Monday, December 28, 2015

My first 18th Century men's suit!

I am a lucky girl. My fella is into costuming with me. After we visited New Orleans in January, he started really enjoying going to events and dressing up. He's even started picking out his fabrics and looking up styles he likes. I've hooked him!

For the Georgian Picnic this year, we had planned to make him a British naval uniform, but alas, the correct fabrics are cripplingly expensive and wanting to do it right, I didn't feel ready to dive in and make him an accurate uniform without more research.

So, we headed to Joann's, and he picked out a few fabrics for a backup suit. He chose a really lovely burgundy wool for his coat and an indigo floral for his waistcoat. We also picked up a buff twill for his breeches.
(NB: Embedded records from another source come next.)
Crystal & Symmetry & System & Theory & Energy given off on taking up H2O [eV per molecule] & Mass that the first step takes up as H2O [%] \\
\hline
B4H4S6 & No. 2 & species: H2O & r2SCAN+D4 & 1.42 & 22.6 \\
DFT results

* W3MoSi8 in Cmmm, orthorhombic, gallium atom occupying a silicon lattice site (next to 1 Mo, 5 Si and 4 W), 1 in 24: r2SCAN meta-GGA substitution energy 0.53 eV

When VCo$_{3}$ in P6$_{3}$/mmc, #194 is calculated with r2SCAN, the ΔH$_{f}$ is 0.0 eV/atom.

When NiO$_{2}$ in Pnnm, #58 (no spin) is calculated with r2SCAN+rVV10, the ΔH$_{f}$ is -0.9 eV/atom.

We ran r2SCAN on Ce3AlCl3 in Pm-3m, No. 221 and found that its ΔH$_{f}$ is -1.7 eV/atom.

We ran HSE06 on fcc Sr (no spin) and found that its ΔH$_{f}$ is 0.0 eV/atom.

Calculated properties

When Cl_Se–V_Se complex with both defects in the same Se plane of free-standing monolayer 2H-WSe2 is calculated with HSE06 (remark: not checked against measurements), the E_bind for neutral pair from neutral constituents (> 0 is attractive) is 0.56 eV.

{"formula": "ordered Cd0.75Hg0.25S0.25Te0.75", "sg": "#6", "xc": "PET-OMAD-S (machine-learned potential)", "lowest optical phonon frequency at Γ (imaginary shown as negative) [cm⁻¹]": 21.68}
{"formula": "InS", "case": "sheet, +4.5% uniaxial strain along a shortest lattice vector", "xc": "PBE", "lowest optical phonon frequency at Γ (imaginary shown as negative) [cm⁻¹]": 41.24}
{"formula": "B1 caesium iodide", "case": "+3% biaxial strain parallel to (001)", "xc": "PBE+D3(BJ)", "lowest optical phonon frequency at Γ (imaginary shown as negative) [cm⁻¹]": 50.05}
{"formula": "ordered W0.25Mo0.75", "sg": "#51", "xc": "EAM (force field)", "lowest optical phonon frequency at Γ (imaginary shown as negative) [cm⁻¹]": 105.0}
{"formula": "bixbyite lanthanum(III) oxide", "case": "+2.4% biaxial strain parallel to (111)", "xc": "r2SCAN", "lowest optical phonon frequency at Γ (imaginary shown as negative) [cm⁻¹]": 76.33, "one-third of the trace of the high-frequency dielectric tensor": 3.971, "long-wavelength refractive index n∞ averaged over polarisation directions": 1.993, "birefringence (ne − no)": 0.017, "experiment": "unstrained La2O3 (P-3m1): electronic permittivity = 4 (from refractive index squared); unstrained La2O3 (phase not stated): refractive index = 1.88 (at 525 nm, approximate, for 500-550 nm)"}
{"formula": "tetragonal barium titanium oxide", "case": "under uniaxial strain of +2.4% in the [001] direction, other dimensions fixed", "xc": "SevenNet-0+D3(BJ) (machine-learned potential)", "lowest optical phonon frequency at Γ (imaginary shown as negative) [cm⁻¹]": -77.87}
{"formula": "ZnGeCl6", "case": "sheet, on the lattice of ZnGeBr6", "xc": "PBEsol", "lowest optical phonon frequency at Γ (imaginary shown as negative) [cm⁻¹]": 63.59}
{"formula": "Pd3Ag2Cu7", "sg": "#115", "xc": "PET-OMat-S (machine-learned potential)", "lowest optical phonon frequency at Γ (imaginary shown as negative) [cm⁻¹]": 67.79}
{"formula": "lead(II) telluride", "case": "2D sheet, same cell size and shape as SnTe", "xc": "LDA", "lowest optical phonon frequency at Γ (imaginary shown as negative) [cm⁻¹]": 37.13}
{"formula": "ScCuS2", "sg": "#156", "case": "3 GPa", "xc": "PBE", "lowest optical phonon frequency at Γ (imaginary shown as negative) [cm⁻¹]": 105.6, "one-third of the trace of the high-frequency dielectric tensor": 10.62, "long-wavelength refractive index n∞ averaged over polarisation directions": 3.259}
{"formula": "MgZn3O4", "sg": "Cm", "case": "-1.2% biaxial strain in the (100) plane", "xc": "MACE-MPA-0 (machine-learned potential)", "lowest optical phonon frequency at Γ (imaginary shown as negative) [cm⁻¹]": 99.55}
{"formula": "hexagonal-diamond germanium", "case": "+2.4% uniaxial deformation along [11-20]", "xc": "PBE", "lowest optical phonon frequency at Γ (imaginary shown as negative) [cm⁻¹]": 51.19}
{"formula": "CdZn2S3", "sg": "#156", "case": "+1.2% biaxial strain parallel to (0001)", "xc": "PBE", "lowest optical phonon frequency at Γ (imaginary shown as negative) [cm⁻¹]": 46.73, "one-third of the trace of the high-frequency dielectric tensor": 6.104, "long-wavelength refractive index n∞ averaged over polarisation directions": 2.470}
{"formula": "LuGa3", "sg": "#221", "xc": "BLYP", "lowest optical phonon frequency at Γ (imaginary shown as negative) [cm⁻¹]": 78.75}
{"formula": "CaCuFe4O8", "sg": "#160", "xc": "PET-OMat-S (machine-learned potential)", "lowest optical phonon frequency at Γ (imaginary shown as negative) [cm⁻¹]": 121.4}
{"formula": "ordered In0.8Al0.2P0.4Sb0.6", "sg": "#160", "xc": "PBE", "lowest optical phonon frequency at Γ (imaginary shown as negative) [cm⁻¹]": 27.00}
{"formula": "PtAgCu3", "sg": "#8", "xc": "PET-OMat-S (machine-learned potential)", "lowest optical phonon frequency at Γ (imaginary shown as negative) [cm⁻¹]": 101.9}
{"formula": "InScSi2O7", "sg": "C2", "xc": "MACE-MPA-0 (machine-learned potential)", "lowest optical phonon frequency at Γ (imaginary shown as negative) [cm⁻¹]": 124.2}
{"formula": "Al3PAs2", "sg": "#44", "xc": "PBE", "lowest optical phonon frequency at Γ (imaginary shown as negative) [cm⁻¹]": 95.91, "one-third of the trace of the high-frequency dielectric tensor": 9.057}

I had never done 18th Century menswear before. We were going for 1760s (he's really my soulmate, he even likes the same decades I do), and all the patterns out there were for 1780 or later. (Whyyyyyy?) I didn't want to spend a ton of money on a pattern I was going to need to alter anyway, so I opted for the Butterick colonial menswear pattern.

This was a surprisingly good pattern. The shapes are mostly correct for the period, and needed only a little bit of adjustment to make the 1760s, like adding skirtings to the back of the coat. As they were, they would have been perfect for a 1780s or 1790s look. The only mildly wonky thing was that the coat and waistcoat turned out huge. There is a metric boatload of ease in this pattern. I took almost four inches out of the center back of each piece. Yikes. They also want you to sew the front facing on wrong sides together and turn it to the outside to create a decorative band. This seemed a bit weird to me, so I just sewed it like a normal facing. I also left off the cuffs and pocket flaps because...well...I forgot.


I ran out of time before I could make the breeches, so he just wore his wool Regency ones, which worked in a pinch. I also, for some reason, bought about half as many buttons as I actually needed, so we ended up having to use some vintage square buttons I had in my stash to finish up his waistcoat. They'll eventually be replaced by something more period, because they are really annoying to fasten and they tend to get caught on everything. I'm also going to make him a new shirt, since he complains about the fit of the shoulders on the one he wears now.


So, I definitely recommend this pattern. It was really easy to put together and needed minimal alterations. It creates a really nice impression for the period, too, and the shapes are pretty accurate.